Recall that language processors use regular expressions to specify the set of legal tokens of a programming language. These regular expressions are used by scanners to "spell check" programs. Regular expressions have many other uses, too, and most programming languages provide library support for them. In Scala regular expressions can be represented by strings or by instances of the Regex class.
A literal string can be viewed as a regular expression that only matches itself:
scala> val dogPattern = "dog"
dogPattern: String = dog
scala> "dog".matches(dogPattern)
res0: Boolean = true
scala> "cat".matches(dogPattern)
res1: Boolean = false
We can build regular expressions from literal strings using these operators:
A?.....A is optional
A|B.....A or B
AB......A followed by B
A+.....one or more A
A*.....zero or more A
(A).... A (as a capturing group, see below)
For example:
scala> val petPattern = "dog|cat"
petPattern: String = dog|cat
scala> "dog".matches(petPattern)
res2: Boolean = true
scala> "cat".matches(petPattern)
res3: Boolean = true
scala> val barkPattern = "(woof)+"
barkPattern: String = (woof)+
scala> "woofwoofwoof".matches(barkPattern)
res4: Boolean = true
Be careful. The scope of a quantifier (+, *, and ?) is the regular expression immediately to its left:
scala> val meowPattern = "meow+"
meowPattern: String = meow+
scala> "meowmeowmeow".matches(meowPattern)
res5: Boolean = false
scala> "meowwwww".matches(meowPattern)
res6: Boolean = true
Be careful. Blank spaces are considered regular expressions that match themselves:
scala> val namePattern = "(Mr |Ms
)?(Jones|Smith|Rogers)"
namePattern: String = (Mr |Ms )?(Jones|Smith|Rogers)
scala> "Mr Smith".matches(namePattern)
res7: Boolean = true
scala> "Smith".matches(namePattern)
res8: Boolean = true
scala> "Ms
Jones".matches(namePattern)
res9: Boolean = false
scala> "MsRogers".matches(namePattern)

:: How to complete this task ::
In the text on regular expressions in Scala, several names are defined with "val"; list all of them in order of appearance.

:: Given records ::
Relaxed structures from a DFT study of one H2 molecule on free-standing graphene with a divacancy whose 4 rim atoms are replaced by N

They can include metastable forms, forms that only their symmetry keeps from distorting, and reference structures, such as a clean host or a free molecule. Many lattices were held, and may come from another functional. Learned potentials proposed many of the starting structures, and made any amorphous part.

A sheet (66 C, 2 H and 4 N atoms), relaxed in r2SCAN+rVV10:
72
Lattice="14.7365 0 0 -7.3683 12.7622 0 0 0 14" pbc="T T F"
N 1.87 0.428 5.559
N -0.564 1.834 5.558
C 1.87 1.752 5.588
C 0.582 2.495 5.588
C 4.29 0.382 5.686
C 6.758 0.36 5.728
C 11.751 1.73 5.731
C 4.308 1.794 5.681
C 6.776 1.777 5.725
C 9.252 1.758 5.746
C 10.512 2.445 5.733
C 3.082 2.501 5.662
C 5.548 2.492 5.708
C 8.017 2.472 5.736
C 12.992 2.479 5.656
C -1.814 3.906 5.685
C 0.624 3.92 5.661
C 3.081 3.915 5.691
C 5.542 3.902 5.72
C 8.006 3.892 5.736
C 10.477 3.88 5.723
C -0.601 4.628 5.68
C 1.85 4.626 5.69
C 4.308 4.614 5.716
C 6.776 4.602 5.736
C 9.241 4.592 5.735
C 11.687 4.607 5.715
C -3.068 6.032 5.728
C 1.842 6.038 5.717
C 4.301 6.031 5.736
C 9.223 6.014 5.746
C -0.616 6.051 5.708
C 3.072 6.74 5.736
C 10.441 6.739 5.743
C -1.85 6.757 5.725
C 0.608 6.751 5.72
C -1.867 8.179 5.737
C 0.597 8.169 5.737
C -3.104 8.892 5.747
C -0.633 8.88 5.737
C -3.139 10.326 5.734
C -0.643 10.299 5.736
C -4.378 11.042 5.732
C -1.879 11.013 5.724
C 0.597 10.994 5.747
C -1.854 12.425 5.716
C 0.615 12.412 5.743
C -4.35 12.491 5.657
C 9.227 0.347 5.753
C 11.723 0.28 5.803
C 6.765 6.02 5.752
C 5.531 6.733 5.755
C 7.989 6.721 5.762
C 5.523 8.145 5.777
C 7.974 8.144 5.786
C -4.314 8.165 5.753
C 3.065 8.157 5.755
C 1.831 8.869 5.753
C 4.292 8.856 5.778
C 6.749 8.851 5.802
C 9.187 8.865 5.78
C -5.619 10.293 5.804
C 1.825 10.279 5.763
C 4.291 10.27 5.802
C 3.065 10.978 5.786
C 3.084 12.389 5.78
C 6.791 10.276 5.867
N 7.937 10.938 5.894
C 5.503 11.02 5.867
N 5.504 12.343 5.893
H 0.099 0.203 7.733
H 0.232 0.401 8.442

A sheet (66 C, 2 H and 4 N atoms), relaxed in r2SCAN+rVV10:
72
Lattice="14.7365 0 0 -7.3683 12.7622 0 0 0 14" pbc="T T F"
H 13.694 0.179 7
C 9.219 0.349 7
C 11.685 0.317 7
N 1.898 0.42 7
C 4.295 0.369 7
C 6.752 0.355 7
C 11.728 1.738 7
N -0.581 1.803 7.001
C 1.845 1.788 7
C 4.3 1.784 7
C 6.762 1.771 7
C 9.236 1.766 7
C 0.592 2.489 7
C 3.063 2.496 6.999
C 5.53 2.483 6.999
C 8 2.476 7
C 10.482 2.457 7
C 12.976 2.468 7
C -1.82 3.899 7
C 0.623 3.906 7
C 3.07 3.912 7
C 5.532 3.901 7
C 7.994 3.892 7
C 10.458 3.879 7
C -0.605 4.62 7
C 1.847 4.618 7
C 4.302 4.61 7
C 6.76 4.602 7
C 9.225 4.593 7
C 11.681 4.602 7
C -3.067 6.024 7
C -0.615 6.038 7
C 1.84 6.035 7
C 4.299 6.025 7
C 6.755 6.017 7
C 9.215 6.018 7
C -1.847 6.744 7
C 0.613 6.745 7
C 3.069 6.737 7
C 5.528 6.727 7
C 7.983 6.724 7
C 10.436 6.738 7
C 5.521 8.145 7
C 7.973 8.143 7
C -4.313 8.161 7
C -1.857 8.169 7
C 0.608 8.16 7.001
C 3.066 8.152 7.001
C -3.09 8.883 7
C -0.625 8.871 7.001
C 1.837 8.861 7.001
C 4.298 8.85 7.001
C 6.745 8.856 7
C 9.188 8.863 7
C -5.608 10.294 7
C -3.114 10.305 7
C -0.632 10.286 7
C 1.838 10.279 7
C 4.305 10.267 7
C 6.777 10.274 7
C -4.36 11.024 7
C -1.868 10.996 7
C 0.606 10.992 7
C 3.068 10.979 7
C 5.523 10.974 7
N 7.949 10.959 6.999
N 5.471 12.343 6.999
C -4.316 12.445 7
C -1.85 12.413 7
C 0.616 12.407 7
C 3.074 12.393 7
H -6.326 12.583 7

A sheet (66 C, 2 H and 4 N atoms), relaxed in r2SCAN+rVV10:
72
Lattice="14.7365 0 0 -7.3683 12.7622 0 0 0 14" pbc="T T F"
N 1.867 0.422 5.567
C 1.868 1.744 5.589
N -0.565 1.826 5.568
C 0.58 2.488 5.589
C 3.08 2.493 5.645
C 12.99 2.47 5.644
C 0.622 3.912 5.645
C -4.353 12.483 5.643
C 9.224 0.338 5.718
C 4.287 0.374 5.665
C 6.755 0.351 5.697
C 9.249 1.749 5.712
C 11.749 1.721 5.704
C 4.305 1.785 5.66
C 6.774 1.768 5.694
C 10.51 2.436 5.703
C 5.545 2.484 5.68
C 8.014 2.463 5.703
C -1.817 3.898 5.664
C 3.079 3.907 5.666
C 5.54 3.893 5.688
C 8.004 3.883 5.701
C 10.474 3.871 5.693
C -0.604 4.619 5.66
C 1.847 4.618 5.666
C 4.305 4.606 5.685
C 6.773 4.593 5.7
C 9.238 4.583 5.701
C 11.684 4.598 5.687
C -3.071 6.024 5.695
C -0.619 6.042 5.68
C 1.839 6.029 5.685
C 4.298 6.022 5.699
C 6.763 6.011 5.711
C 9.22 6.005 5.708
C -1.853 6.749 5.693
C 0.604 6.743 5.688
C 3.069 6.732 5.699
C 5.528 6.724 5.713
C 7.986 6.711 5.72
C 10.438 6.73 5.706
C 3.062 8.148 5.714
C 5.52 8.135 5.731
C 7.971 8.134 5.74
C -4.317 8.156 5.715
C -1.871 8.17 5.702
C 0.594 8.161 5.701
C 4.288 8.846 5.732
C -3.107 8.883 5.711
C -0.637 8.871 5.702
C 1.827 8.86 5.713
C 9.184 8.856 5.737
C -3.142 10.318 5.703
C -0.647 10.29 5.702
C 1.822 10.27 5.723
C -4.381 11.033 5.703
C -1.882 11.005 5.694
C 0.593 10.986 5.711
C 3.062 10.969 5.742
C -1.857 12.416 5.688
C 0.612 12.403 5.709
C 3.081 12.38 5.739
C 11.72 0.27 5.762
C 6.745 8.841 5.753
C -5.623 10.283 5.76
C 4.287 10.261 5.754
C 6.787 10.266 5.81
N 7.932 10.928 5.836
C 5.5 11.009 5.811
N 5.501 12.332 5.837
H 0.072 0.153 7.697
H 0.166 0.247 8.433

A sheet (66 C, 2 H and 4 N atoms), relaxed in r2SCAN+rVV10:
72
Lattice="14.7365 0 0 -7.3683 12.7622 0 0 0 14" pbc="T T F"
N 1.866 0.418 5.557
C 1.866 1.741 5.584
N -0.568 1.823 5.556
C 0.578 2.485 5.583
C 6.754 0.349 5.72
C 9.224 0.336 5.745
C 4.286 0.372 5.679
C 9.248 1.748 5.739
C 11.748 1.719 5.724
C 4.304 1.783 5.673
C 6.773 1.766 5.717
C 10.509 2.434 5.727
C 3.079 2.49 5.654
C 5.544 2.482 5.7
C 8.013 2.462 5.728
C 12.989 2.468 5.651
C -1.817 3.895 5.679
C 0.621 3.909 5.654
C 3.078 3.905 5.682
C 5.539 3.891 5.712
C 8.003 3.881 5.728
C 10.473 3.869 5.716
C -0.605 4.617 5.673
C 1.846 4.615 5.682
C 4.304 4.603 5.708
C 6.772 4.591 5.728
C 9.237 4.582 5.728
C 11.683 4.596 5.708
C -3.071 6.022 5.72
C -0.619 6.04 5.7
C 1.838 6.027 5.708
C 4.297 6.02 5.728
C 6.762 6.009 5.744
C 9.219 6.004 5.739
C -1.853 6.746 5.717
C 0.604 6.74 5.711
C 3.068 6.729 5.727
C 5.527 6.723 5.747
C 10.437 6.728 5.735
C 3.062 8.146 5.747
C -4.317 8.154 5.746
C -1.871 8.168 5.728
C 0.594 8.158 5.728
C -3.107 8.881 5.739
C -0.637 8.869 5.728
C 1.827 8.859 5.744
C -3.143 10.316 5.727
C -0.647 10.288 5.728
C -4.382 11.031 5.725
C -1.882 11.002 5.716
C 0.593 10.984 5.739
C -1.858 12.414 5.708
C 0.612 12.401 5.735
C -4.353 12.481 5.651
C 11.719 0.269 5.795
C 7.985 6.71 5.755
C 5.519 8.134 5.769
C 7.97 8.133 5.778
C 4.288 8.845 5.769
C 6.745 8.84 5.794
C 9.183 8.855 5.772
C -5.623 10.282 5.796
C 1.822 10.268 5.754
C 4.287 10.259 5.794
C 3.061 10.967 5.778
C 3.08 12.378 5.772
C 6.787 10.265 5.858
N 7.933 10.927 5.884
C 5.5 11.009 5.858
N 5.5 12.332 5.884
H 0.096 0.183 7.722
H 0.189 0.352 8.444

:: Solution below ::
- dogPattern
- petPattern
- barkPattern
- meowPattern
- namePattern